May 29, 2026 11:39 AM
Reuters


Canada’s South Bow will decide whether to proceed with its proposed partial revival of the Keystone XL oil pipeline by mid-2027, the company said on Friday, as it announced it has secured the shipper commitments it was seeking to advance the project. The proposed 550,000-barrel-per-day Alberta-to-Wyoming pipeline, dubbed Prairie Connector, could increase Canada’s crude exports to the U.S. by 12%, adding much-needed Canadian pipeline capacity.

South Bow, working with U.S. partner Bridger Pipeline on the proposal, said it has secured 20-year binding contracts from oil companies through a process launched this year to gauge commercial interest. Reuters reported this month that South Bow was close to reaching its goal of securing 450,000 bpd, or 80% of initial pipeline capacity, citing sources.

PIPELINE PARTLY ASSEMBLED IN CANADA

South Bow spun off from former Keystone XL proponent TC Energy in 2024 to take over its oil ​pipeline business.

While the new pipeline does not follow the same U.S. route as an earlier project that was cancelled in 2021 when former President Joe Biden revoked its permit, it would use some of the already-assembled Keystone XL pipe on the Canadian side of the border.

U.S. President Donald Trump has signed an order granting a cross-border permit to the new proposal. But South Bow CEO Bevin Wirzba on Thursday the company cannot proceed unless it has evidence that permit is “durable,” and will not be revoked by a future administration.

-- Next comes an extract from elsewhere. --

Within ML-r²SCAN, La2Pd3Au4 [Cmcm] is found to have an E_f of -0.76 eV atom⁻¹. an a-Pd0.6Si0.4O2/GaAs gate stack was studied in ML-r2SCAN with hybrid band edges (remark: a learned potential made the glass; this method failed a lab check), where its conduction-band offset ΔEc (insulator minus the semiconductor) equals 0.77 eV. amorphous Ti0.81Y0.19O1.91 was studied in ML-r2SCAN with HSE06's shift (remark: a learned potential made the glass; this method failed a lab check), where its predicted Tauc-plot optical bandgap equals 4.12 eV. Within ML-r²SCAN, the VPd2/GaN(000-1) interface is found to have an interfacial energy of 1.32 J/m2. a PaOIBr(0001) slab [R3m, No. 160] was studied in an ML model of the study of adsorption in HSE06 (starting from r2SCAN's structures), where its hybrid-DFT (HSE06) adsorption energy for *N equals 1.78 eV. KTa8Ni2SnIr4 [R-3m] was studied in ML-r²SCAN, where its E_f equals -0.36 eV atom⁻¹. Within ML-r²SCAN, Lu6In2CO [Fm-3m, No. 225] is found to have a plasma frequency of 2.90 eV. cadmium selenogallate [P4122, No. 91] was studied in ML-r2SCAN+rVV10, where its predicted energy gap equals 0.61 eV. BaHfTePb2O8 [P212121, No. 19] was studied in ML-HSE, where its predicted energy gap equals 4.19 eV. Within ML-r2SCANh, NaCa2Cd4BiW2O14 [P-1, No. 2] (remark: without LO-TO splitting) is found to have a highest-frequency Γ mode without LO–TO splitting of 820 1/cm. Within ML-HSE06 with spin–orbit coupling, the interface of AlGaSb (31.25% Al) with In0.25Al0.4375Ga0.3125Sb on a (001) In0.0625Al0.4375Ga0.5As0.5Sb0.5 substrate (remark: this method failed a lab check) is found to have a conduction-band edge of the second layer above that of the first layer of -0.06 eV. BaSc5 [P6/mmm, No. 191] was studied in ML-r²SCAN, where its B0 equals 38.2 GPa. Within ML-r²SCAN, V6TaPd9 [Fmmm, No. 69] is found to have a B0 of 171 GPa. GdAl4SiSn2O9 [P3121, No. 152] was studied in ML-PBE0, where its static dielectric constant κ equals 10.3. Within ML-r²SCAN, a Pb3CdPt4O14(100) slab [Pmna, No. 53] is found to have a surface energy γ of 1.23 J/m2. an amorphous SiO2/HfO2 stack with an oxide layer whose cations are 75% sodium and 25% lanthanum was studied in ML-r²SCAN (remark: a learned potential made the glass; this method failed a lab check; the HfO2 is largely crystalline), where its Vt shift equals -1.415 V. Within ML-r2SCAN+rVV10, amorphous Zn0.73W0.16In0.11O1.38 (remark: a learned potential made the glass) is found to have a ρ of 6.19 g/cm³. a Ba2HfZrO6(110) slab [P212121, No. 19] was studied in ML-r²SCAN, where its ionization potential (IP) equals 4.90 eV. Nb3Mn2FeC [Fd-3m, No. 227] was studied in ML-r²SCAN, where its G-modulus equals 118 GPa. Within ML-r2SCAN+rVV10, NiS2 in bilayer form (remark: this method failed a lab check) is found to have a work of separation W_sep of 0.448 J/m2. MnNi6Si [C2/m, No. 12] was studied in ML-r²SCAN, where its G-modulus equals 89 GPa. Within an ML model of a learned potential, amorphous Si0.58La0.25Al0.17O1.79 is found to have a ρ of 3.43 g/cm³. Within ML-G0W0 with spin-orbit coupling, RbK6Li5Ba5Zn6GeF36 [Cm] is found to have a predicted energy gap of 7.40 eV. TbAg(SeO4)2 [C2/m, No. 12] was studied in ML-G0W0@HSE06 with spin-orbit coupling (remark: 4f levels left out), where its predicted energy gap equals 5.83 eV.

# Estimates from a network trained on simulations for possibly hypothetical materials (not first-principles results)

At the ML-r²SCAN level, the Fe/H-terminated diamond(111) metal-semiconductor junction shows an interfacial energy per unit area (γ_int) of 3.35 J/m^2.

While the successful open season to secure shipper commitments achieves a significant milestone, there is lingering risk about the U.S. permit, said TPH Energy analyst AJ O’Donnell.

“Without assurances that a new U.S. administration would not revoke the permits in 2029, as Biden did with KXL, the project is likely to be stalled,” O’Donnell said.

South Bow has not publicly put a pricetag on its project, but ATB Capital Markets analysts said it could cost $2.2 billion (C$3 billion) and take two to three years to build after an investment decision.

Canada, the world’s fourth-largest oil supplier, produces 5.5 million bpd. Forecasts suggest that could climb to 6.1 million bpd by 2030.